Section C: WITH RESPECT TO CONTRACT FOR SERVICES

  • Offers, conclusion of agreement and prices
    1. All requests, orders and offers by F4U, in any form whatsoever, are always free of obligation, unless explicitly stated otherwise.
    2. An agreement will be deemed to have been concluded following confirmation by F4U within 48 hours after the Contractor has sent the acceptance or, in the event that the offer is made by the contractor, when F4U accepts that offer.
  • Payment
    1. Payment will be made within 28 days of the invoice date.
    2. F4U is entitled at all times to set off its claims and of its directly or indirectly affiliated companies against the outstanding invoices of the Contractor addressed to F4U and/or of its directly or indirectly affiliated companies.
    3. Payment by F4U does not entail acknowledgement that the Contractor has (adequately and/or fully) fulfilled all its obligations to F4U.

 

  • Liability
    1. The Contractor is liable for and indemnifies F4U against any and all damage, of any kind whatsoever, that it or third parties suffer as a result of the performance by the Contractor.
    2. The Contractor indemnifies F4U against any third-party claims within the meaning of the first paragraph.
    3. The Contractor will take out adequate liability insurance within the meaning of this article, with exclusion of any recourse against F4U or its clients.
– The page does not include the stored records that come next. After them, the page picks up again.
Predictions of a model fitted to DFT

When amorphous SiO2/HfO2 with an oxide layer of 50% Ta and 50% W, at 10.9×10¹⁴ cations/cm² is calculated with ML-r2SCAN meta-GGA (remark: a learned potential made the glass; this method failed a lab check; the HfO2 is largely crystalline), the threshold shift is -0.231 V. We ran ML-HSE06 hybrid DFT on amorphous S-As-Si (34 at.% As and 6 at.% Si, balance S) (remark: a learned potential made the glass) and found that its predicted gap without tail states is 2.83 eV. When Ga4MnIr5 [P4/mmm] is calculated with ML-r2SCAN meta-GGA, the formation energy is -0.44 eV/atom. When the (001) surface plane of Sr$_{2}$O$_{2}$F$_{2}$ [No. 12] is calculated with ML-r2SCAN meta-GGA, the ionization energy is 5.02 eV. When a Zn-for-Ga substitution ($\mathrm{Zn_{Ga}}$) in ordered In$_{0.875}$Ga$_{0.125}$P [No. 216] is calculated with ML-r2SCAN+rVV10 with HSE06 band edges (remark: further charges may be stable), the transition level above valence band (0/-1) is 0.02 eV. We ran ML-r2SCAN with HSE06's shift on amorphous Sc81Ca19 oxide (remark: a learned potential made the glass; this method failed a lab check) and found that its predicted Tauc gap is 5.36 eV. When S vacancy in LiFeSeS [Pna21] is calculated with ML-HSE06 hybrid DFT (remark: further charges may be stable), the transition level above valence band (+1/0) is 0.93 eV. We ran ML-r2SCAN meta-GGA on an amorphous SiO$_{2}$/HfO$_{2}$ stack with an oxide layer whose cations are 75% actinium and 25% lithium (remark: a learned potential made the glass; this method failed a lab check; the HfO2 is largely crystalline) and found that its threshold shift is -0.701 V.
compound & symmetry & theory & remark & result \\
\hline
melt-quenched amorphous silicon lanthanum scandium oxynitride (La/(Si+La+Sc) = 0.27, Sc/(Si+La+Sc) = 0.08, N/(N+O) = 0.1) & - & ML-r²SCAN & a learned potential made the glass & estimated Eg including tail states 3.80 eV \\
Cr15MoNb16O88 & R3m & ML-HSE & - & estimated band gap 2.92 eV \\
CoSn2 on diamond(111) & - & ML-r²SCAN & - & interfacial energy σ 3.42 J/m² \\
Ba3In3Sr2Zn2 & P213 & ML-r²SCAN & - & plasma frequency 1.28 eV \\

Mg(10-10)/1L SnS junction; ML-r²SCAN+rVV10; Wad (unrelaxed): 0.7 J/m²
a-Si0.46Ta0.29Sc0.25O2.02; an ML model of a learned potential; density (d): 4.1 g cm⁻³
Approximate values from a learned model for known or invented materials (not first-principles results):

ML-r²SCAN+rVV10 gives the (120) surface of Li2Ag8Pb5Ca5S20 in I-4 an ionization potential of 5.16 eV. ML-r²SCAN predicts that NaMgZnAlTe4(121) in I-4 has an ionization potential of 5.43 eV. ML-r²SCAN+rVV10 predicts that MgBe3Te4(001) in I-42m has an ionization potential of 5.66 eV. ML-r²SCAN predicts that the (11-20) surface of BGaSb2 in R3m has an ionization potential of 4.69 eV. ML-r²SCAN gives the (0001) surface of BaCr2O6 in P-31m an ionization potential of 3.02 eV. ML-r²SCAN+rVV10 gives LuOAt(102) in P4/nmm an ionization potential of 4.97 eV. ML-r²SCAN gives KBeTe2(001) in I-42d an ionization potential of 4.12 eV. ML-r²SCAN gives YGa3Sb4(210) in Pmn21 an ionization potential of 4.64 eV. ML-r²SCAN gives HfGe5O12(100) in Cmmm an ionization potential of 8.07 eV. ML-r²SCAN+rVV10 gives the (120) surface of Zn3Ru8Te19 in Pmn21 an ionization potential of 4.76 eV. ML-r²SCAN predicts that the (103) surface of Na3Ba2TaO6 in Fddd has an ionization potential of 3.60 eV. ML-r²SCAN gives CsF(001) in P4/nmm an ionization potential of 5.46 eV. ML-r²SCAN+U gives Cr2O3(11-20) in R-3c an ionization potential of 5.66 eV. ML-r²SCAN+rVV10 gives the (001) surface of BaBi2SnS6 in C2/c an ionization potential of 5.39 eV. ML-r²SCAN gives RbEu(SO4)2(110) in C2/c an ionization potential of 6.99 eV. ML-r²SCAN predicts that CaAl2SiO6(22-1) in Cc has an ionization potential of 6.72 eV. ML-GGA-PBEsol predicts that the (10-14) surface of La2MgGeO6 in R-3 has an ionization potential of 6.27 eV. ML-r²SCAN gives NaCaSb(100) in Pnma an ionization potential of 2.84 eV. ML-r²SCAN+rVV10 gives the (010) surface of Na3GaAs2 in Ibam an ionization potential of 3.02 eV. ML-r²SCAN predicts that Be2SiO4(110) in I-4 has an ionization potential of 8.15 eV. ML-r²SCAN predicts that PbTb2O4(010) in C2/m (remark: 4f levels left out) has an ionization potential of 4.83 eV. ML-r²SCAN+rVV10 predicts that Al2SF4(10-17) in R-3m has an ionization potential of 7.33 eV. ML-r²SCAN+rVV10 gives the (201) surface of KTlSiTe2S in C2/m an ionization potential of 4.76 eV. ML-r²SCAN predicts that the (130) surface of Gd2CdMoO7 in Cmmm has an ionization potential of 5.92 eV.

The Contractor will, on request, allow F4U to inspect the policy.

 

  • Suspension and termination
    1. If the Contractor fails to comply with any obligations arising from the agreement or other agreements that ensue from it, or in the event that the Contractor fails to do so properly and in a timely manner, and/or in the event that the Contractor goes bankrupt, the Contractor is granted a suspension of payments, attachment is levied on the Contractor’s goods or assets, the Contractor’s business is shut down, the environmental permit is revoked, or in the event of liquidation or any other comparable situation within or at the Contractor’s business, the Contractor will be in default by operation of law and without any notice of default being required.
    2. In the circumstances referred to in the preceding paragraph, F4U will be entitled to terminate the agreement in whole or in part and/or suspend its payment obligations and/or transfer the performance of the agreement to third parties in whole or in part, without being obliged to pay any compensation and without prejudice to any other rights that are vested in it, such as the right to full compensation of damage and the reimbursement of costs.
    3. In the case referred to in paragraph 1 of this article, any and all claims that F4U may have or acquire against the Contractor will become due and payable immediately.

 

  • Transfer
    1. The Contractor will not transfer the performance of its obligations under the agreement to third parties in full or in part without the prior written permission of F4U.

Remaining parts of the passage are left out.